It is obvious, therefore, that we are not yet done with the problem of population. It is always a serious matter in the great centres; it may, under very conceivable circumstances, be a fearful dilemma at no very distant date; and as the world becomes more thickly peopled it will more and more present itself as a pressing question. We cannot here, however, enter into a detailed discussion of the problem. It will probably always be a difficulty, and will call forth a variety of answers. But, as we have already said, no satisfactory and conclusive solution can be offered or expected by any one who understands the conditions of the problem. The solution must wait on the moral and social development of mankind. There is certainly no prospect of the question being materially affected by any physiological modification of the human constitution. We can only hope that the present progress of civilised countries in morality, intelligence, and in a reasonable standard of living, will continue; that the improvement in material and economic conditions will go hand in hand with ethical advancement; that the happiness of mankind will not be wrecked by the irrational and unrestrained gratification of a single passion. If the mass of the people remain as they are, ready to sacrifice their own happiness and that of posterity to animal instinct, the population question cannot be solved, and the best hopes of human progress must be unfulfilled.
For socialism, as we have explained it, it may be claimed that it gives the strongest guarantees that the difficulty will receive the best and most rational treatment. As socialism generally means the supremacy of reason and morals over the natural forces, so with reference to the population question it means that natural appetite should be controlled by nobler and more rational feelings and principles. Under a socialistic system every member of the community will be interested in this as in every other serious question. The general enlightenment and the social conscience will most powerfully co-operate with the light and the conscience of the individual to effect a reasonable and a beneficent solution, as far as possible.
But we must now return to the questions with which we started—the relation of socialism to the struggle for existence, and to social progress as dependent on the struggle for existence.

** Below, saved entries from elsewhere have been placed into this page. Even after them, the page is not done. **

Crystal	Space group	System	Method	Work function [eV]
MgIr₄Ge₆ (310)	#87	-	ML-DFT (r2SCAN)	4.50
Ti4Al2C3	P-3m1	(0001) surface	ML-DFT (r2SCAN)	4.25
Ti₃Ag₂Ge₃ (100)	#123	-	ML-DFT (r2SCAN)	4.33
NbZn₂Ga₈Ge₂Mo (102)	#4	-	ML-DFT (r2SCAN)	4.31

Values estimated by a neural network for materials that may not exist (not calculations):

Q: What does ML-r²SCAN+rVV10 give for the LaVO4(010)/trigonal Pr2O3(0001) interface?
A: The interfacial dipole shift is 0.3 eV.

Q: What does ML-r²SCAN+rVV10 give for K2NbAtBr5 (space group Fmm2, No. 42)?
A: The predicted energy gap including spin-orbit interaction is 0.3 eV.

# Neural-network predictions for materials that may not exist

formula  space group  theory  ε″ (interband, 5 eV)
OGa2Al  Cmcm  ML-r²SCAN  4.2
Nb10GaSb2C9  Amm2  ML-r²SCAN  12
Ag2 Rb1 Sn1  P63/mmc  ML-r²SCAN  3.4
Co3 Mg3 Nd4 Y1 Zr2  Cmcm  ML-r²SCAN  5.3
Neural-network predictions for possibly hypothetical materials (not calculations).

formula & symmetry & functional & r²SCAN energy gap with spin-orbit interaction [eV] \\
\hline
Ga$_{7}$BiSb$_{8}$ & F-43m & ML-r2SCAN+SOC & 0.01 \\
Rb$_{6}$Na$_{6}$Bi$_{2}$N$_{4}$O$_{19}$ & Pbcn & ML-r2SCAN+SOC & 2.90 \\
AgRhSe$_{2}$ & R-3m & ML-r2SCAN+SOC & 0.32 \\
C$_{12}$H$_{8}$BaF$_{2}$N$_{2}$ & C2/c & ML-r2SCAN+SOC & 3.02 \\
H$_{19}$C$_{12}$N$_{2}$O$_{7}$ & P1 & ML-r2SCAN+SOC & 2.85 \\
NaCdLaBr$_{6}$ & P-31c & ML-r2SCAN+SOC & 3.90 \\
C$_{26}$H$_{48}$O$_{2}$P$_{2}$Cd & P-1 & ML-r2SCAN+SOC & 4.06 \\
CsGa$_{3}$Te$_{8}$Cl$_{12}$ & P1 & ML-r2SCAN+SOC & 1.22 \\
C11H10O3N2S & Cm & ML-r2SCAN+SOC & 3.27 \\
NaCaF$_{3}$ & Pm-3m & ML-r2SCAN+SOC & 6.93 \\
BeCl2 & Ibam & ML-r2SCAN+SOC & 7.04 \\
Ba$_{3}$SnS & Pnma & ML-r2SCAN+SOC & 0.33 \\
K$_{2}$MgB$_{6}$O$_{11}$ & C2/c & ML-r2SCAN+SOC & 5.76 \\
CaHf15O31 & Pnna & ML-r2SCAN+SOC & 4.42 \\
Rb$_{2}$U$_{2}$Mn$_{3}$Te$_{6}$I$_{18}$ & C2/m & ML-r2SCAN+SOC & 0.62 \\
C16H21ClBrRu & P-3m1 & ML-r2SCAN+SOC & 1.60 \\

Na2HfF6? ML-estimated formation enthalpy is -3.6 eV atom⁻¹.

Likewise, Ti2TmAsS8 possesses an ML-estimated enthalpy of formation ΔH_f of -1.27 eV/atom.

KSi3O3 has an ML-estimated enthalpy of formation of -2.03 eV/atom.

The ML-estimated enthalpy of formation from the elements exhibited by Rb3Li2Mg2H6N5 is -0.54 eV/atom.

If I recall correctly, CsNO2 (Imm2, #44) has an ML-estimated heat of formation of -1.09 eV per atom.

Update: AuCS2 ML-estimated heat of formation is 0.26 eV/atom.

Students should remember that In1.7Y0.3VTe4 (P-3m1, #164) has an ML-estimated ΔH_f of -0.55 eV/atom.

Among its properties, Rb2B12S15Cl8 has an ML-estimated formation enthalpy of -0.8 eV/atom.

Subject: Sn3Ir5 ML-estimated formation enthalpy per atom
Hi, the value is -0.21 eV/atom.

It is known that AlO3 has an ML-estimated formation enthalpy of -2.13 eV/atom.

Key facts about Na2CuO2
• ML-estimated formation enthalpy: -1.2 eV/atom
# Surrogate-model predictions

With ML-r²SCAN, we obtain for the (111) surface of Sc4BeAgBSe2 (Cmcm) a surface energy of 0.98 J m-2.
With ML-DD-RSH-CAM, we obtain for a Cl substitutional on Se in Hf₂N₂Se (P6₃/mmc) (remark: further charges may be stable) an E(0/+) - E_VBM of 1.48 eV.
Calculations on LiMn(WO₄)(OH) (P2₁/c) with ML-r²SCAN+U (remark: without LO-TO splitting) yield a highest-frequency Γ mode without LO–TO splitting of 3280 cm-1.
With ML-r²SCAN with HSE06 band edges, we obtain for interstitial Li in LiBa4W2N7 (P2/c) (in the growth that favours it most) (remark: further charges may be stable) a midgap formation energy of 0.00 eV.
Calculations on Yb₂DyMg₃Zn₆Au₁₂ (P4/mmm) with ML-r²SCAN (remark: 4f levels left out) yield an estimated bandgap of 0.00 eV.
With an ML model of the study of a defect (r²SCAN, against HSE06's band edges), we obtain for N at an interstitial site in Rb₂Y₂SeS₃ (P3m1) (remark: further charges may be stable) a ΔEf of the defect at midgap under optimal growth conditions for its formation of 3.04 eV.
Calculations on a Ga substitutional on Si in Cu₂ZnSiTe₂Se₂ (C2) with an ML model of the study of a defect (r²SCAN, against HSE06's band edges) (remark: further charges may be stable) yield a ΔEf of the defect at midgap under optimal growth conditions for its formation of -0.02 eV.
With ML-r²SCAN, we obtain for Mo3Zn on amorphous ZrO2 with 7 O/nm² between them (remark: a learned potential made the glass) an ideal work of separation with unrelaxed surfaces of 2.76 J m-2.
With ML-r²SCAN, we obtain for NaCu2Se2S2 (P3m1) a bulk modulus K of 41.2 GPa.
With ML-r²SCAN+rVV10, we obtain for the (022̄1) facet of Bi₁₆Se₃ (R3̄m) a surface energy of 0.49 J m-2.
Calculations on the amorphous La₀.₉B₀.₁O₁.₅/Si heterojunction with ML-r²SCAN with hybrid band edges (remark: a learned potential made the glass; this method failed a lab check) yield an electron barrier height of 1.95 eV.
With ML-r²SCAN+U, we obtain for the (100) facet of Rb₂NaVCl₆ (C2/m) (from the bulk band edges) an E_vac − E_VBM of 5.98 eV.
# ML estimates (not first-principles results)

Q: What does ML-r2SCAN with HSE06 band edges give for Au2Ga on AlN(000-1) (remark: this method failed a lab check)?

As we have seen, the Darwinian theory of the struggle for existence has the widest application to human society and human history. But the struggle for existence is not the sole principle of social progress. Social progress proceeds from the interaction, the balance and harmony, of many principles. The general question of social development, in which that of progress is involved, must be regarded in the light of the following considerations. Only we must premise that they are not a contradiction of the Darwinian theory; they are to be taken as a complement of it, and a correction of the narrow and one-sided conception of the theory.
1. The political, social, and ethical development of mankind is largely a record of the endeavour to place the struggle for existence under regulation. Progress chiefly and supremely consists in the growing control of ethical principle over all the forms of selfishness, egotism, unscrupulousness, and cruelty called forth by such struggle. In other words, progress mainly consists in the growing supremacy of law, order, and morality over the excess of the self-regarding principle in which the individual struggle has its root. We do not say that this exhausts the meaning of the ethical development of man, but it is a most important aspect of it.
Thus the ethical factor is the decisive one in human progress, but it has advanced pari passu with the general social and political progress. We see it in the crudest and most elementary forms when man emerged from the darkness of pre-historic times, and it has gradually developed into a noble complex of ideals, informed by a growing knowledge and by widening sympathies. In short, human progress has been a continual effort towards the realisation of the true, the beautiful, and the good, in such measure as was attainable by each succeeding generation of the race.
Not that the struggle for existence is hereby abolished. The struggle, and the regulation of it too, are carried forward into a further stage of progress, to be continued on a higher social and ethical plane. The human struggle generally is on a higher plane than the animal one which Darwin describes. It is a struggle on the plane of an intelligence which never ceases to develop, amongst beings who pursue social and ethical aims with growing clearness and energy. If the results still fall so far below our aims, it is because our intelligence and means of performance, though enlarging, are still very imperfect.
What we call natural selection in the animal world is in human history transformed, elevated, and idealised; it becomes social selection. We may call it natural, if we please; only, we must remember the greatly altered character of the agents concerned in it. While at every stage we see moral and intellectual growth, we must particularly remember that the new society for which socialists strive will consist of associated free beings acting under the regulation and stimulus of high ethical and artistic ends and ideals.
Nothing, therefore, can be more narrow and one-sided than to consider the struggle for existence as the sole lever of human progress. Such one-sided insistence on the idea of struggle is to deny the whole ethical development of the world.
Socialism professes to continue and promote the ethical and social development which we have described; on a higher plane of progress than has hitherto been reached to place the natural economic powers operating in human destiny under the regulation of reason, moral principle, and ideals of beauty; to render technical and mechanical appliances, and all the material and economic factors underlying human life, subservient to the well-being of man in a way hitherto unattained; and so to achieve the ethical freedom of man and his rational supremacy over the world. The competitive system is the latest phase in the struggle for existence, and socialism is the latest theory for the regulation of it along the well-approved lines of human progress.